**Directions for this task**
According to the passage profiling notable people and their birth years, in what year did Russell Baker earn the Pulitzer Prize for commentary?

Start of Given passage

John Ringling North – 1903
While his uncles founded the Ringling Brothers Circus, North made the circus the glamorous show it became.
Ethel Lois Payne – 1911
Known as the “First Lady of the Black Press,” Payne reported on the Civil Rights movement in the Chicago Defender. Her journalism and activism eventually gained her entry as the first African American woman in the White House Press corps.
Russell Baker – 1925
Humorist, journalist and satirist, Baker wrote for The Baltimore Sun and The New York Times. In 1979, he earned the Pulitzer Prize for commentary.
Thomas Meehan – 1929
Playwright Thomas Meehan wrote the books for popular musicals. Three of them, Annie, Hairspray and The Producers, earned him Tony Awards.
Steve Martin – 1945
Actor and comedian Steve Martin began his career writing comedy sketches that earned him an Emmy Award. He appeared on The Tonight Show and Saturday Night Live several times. His acting credits include The Jerk, All of Me, ¡Three Amigos!, Father of the Bride, and many others.
Danielle Steel – 1947
As an author of romance novels, Steel holds the title of the bestselling author alive. She published her first novel in 1972.
Gary Larson – 1950
The cartoonist Gary Larson is best known for his syndicated Far Side cartoons.
James Horner – 1953
Horner is one of the best-known composers in the world thanks to his contributions to the movie industry. He earned an Academy Award for Best Music for Titanic. Some of his other scores include Apollo 13, An American Tail, Glory, just to name a few.

End of Given passage
Start of Information supplied

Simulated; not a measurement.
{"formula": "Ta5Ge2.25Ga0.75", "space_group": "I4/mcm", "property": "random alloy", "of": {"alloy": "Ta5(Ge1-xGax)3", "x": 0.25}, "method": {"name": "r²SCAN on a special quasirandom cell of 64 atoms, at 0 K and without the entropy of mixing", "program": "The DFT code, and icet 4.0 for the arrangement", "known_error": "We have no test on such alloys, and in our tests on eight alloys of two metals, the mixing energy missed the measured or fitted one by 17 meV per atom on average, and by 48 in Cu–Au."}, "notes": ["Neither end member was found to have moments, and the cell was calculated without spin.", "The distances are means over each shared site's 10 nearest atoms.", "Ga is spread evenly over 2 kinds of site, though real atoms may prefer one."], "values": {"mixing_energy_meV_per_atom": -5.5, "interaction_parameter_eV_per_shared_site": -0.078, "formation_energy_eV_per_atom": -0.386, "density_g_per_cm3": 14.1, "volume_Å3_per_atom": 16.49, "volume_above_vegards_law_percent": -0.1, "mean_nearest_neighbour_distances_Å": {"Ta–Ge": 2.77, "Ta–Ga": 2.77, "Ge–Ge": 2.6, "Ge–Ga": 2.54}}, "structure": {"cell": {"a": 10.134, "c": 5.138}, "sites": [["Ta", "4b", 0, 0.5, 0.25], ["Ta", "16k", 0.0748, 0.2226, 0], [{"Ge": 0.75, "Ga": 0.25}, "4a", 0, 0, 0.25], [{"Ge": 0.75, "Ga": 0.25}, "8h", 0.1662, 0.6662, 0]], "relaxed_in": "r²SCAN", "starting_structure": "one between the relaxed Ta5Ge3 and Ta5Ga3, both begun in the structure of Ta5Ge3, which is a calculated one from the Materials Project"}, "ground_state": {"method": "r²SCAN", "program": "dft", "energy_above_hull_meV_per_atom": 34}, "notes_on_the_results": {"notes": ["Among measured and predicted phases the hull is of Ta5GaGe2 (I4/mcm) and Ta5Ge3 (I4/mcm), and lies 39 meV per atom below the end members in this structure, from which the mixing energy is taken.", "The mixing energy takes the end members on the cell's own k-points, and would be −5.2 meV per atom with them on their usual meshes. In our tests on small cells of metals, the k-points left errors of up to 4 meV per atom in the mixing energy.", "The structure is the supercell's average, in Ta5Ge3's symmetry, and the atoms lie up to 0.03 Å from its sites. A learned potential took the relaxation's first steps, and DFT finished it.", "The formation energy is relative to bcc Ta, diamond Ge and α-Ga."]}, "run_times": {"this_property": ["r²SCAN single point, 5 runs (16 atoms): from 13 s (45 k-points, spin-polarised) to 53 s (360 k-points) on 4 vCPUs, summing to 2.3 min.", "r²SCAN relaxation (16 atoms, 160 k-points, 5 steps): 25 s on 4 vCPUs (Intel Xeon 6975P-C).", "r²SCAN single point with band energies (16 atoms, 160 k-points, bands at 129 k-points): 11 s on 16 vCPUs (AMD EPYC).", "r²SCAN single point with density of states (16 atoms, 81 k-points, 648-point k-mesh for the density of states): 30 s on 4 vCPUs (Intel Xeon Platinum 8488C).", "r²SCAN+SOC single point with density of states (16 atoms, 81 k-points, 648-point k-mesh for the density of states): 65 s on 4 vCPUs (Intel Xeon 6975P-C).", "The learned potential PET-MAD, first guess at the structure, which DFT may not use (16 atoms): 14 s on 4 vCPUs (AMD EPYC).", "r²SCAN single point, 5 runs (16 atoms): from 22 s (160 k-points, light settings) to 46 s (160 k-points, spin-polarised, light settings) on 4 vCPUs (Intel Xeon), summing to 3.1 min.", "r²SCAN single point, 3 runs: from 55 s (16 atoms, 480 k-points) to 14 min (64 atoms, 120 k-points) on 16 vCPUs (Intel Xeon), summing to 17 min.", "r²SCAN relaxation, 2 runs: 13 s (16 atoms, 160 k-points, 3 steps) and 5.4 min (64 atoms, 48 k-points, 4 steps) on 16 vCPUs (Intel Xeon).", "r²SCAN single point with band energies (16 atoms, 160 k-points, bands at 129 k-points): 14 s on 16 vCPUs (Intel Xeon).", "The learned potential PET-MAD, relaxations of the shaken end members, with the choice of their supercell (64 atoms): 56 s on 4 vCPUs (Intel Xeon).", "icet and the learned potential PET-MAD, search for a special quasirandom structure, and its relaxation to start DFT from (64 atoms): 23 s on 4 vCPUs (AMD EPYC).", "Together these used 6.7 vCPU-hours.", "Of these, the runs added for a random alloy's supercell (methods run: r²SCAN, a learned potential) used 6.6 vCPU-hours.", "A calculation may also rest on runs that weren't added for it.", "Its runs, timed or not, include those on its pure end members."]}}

End of Information supplied

**Task output**
1979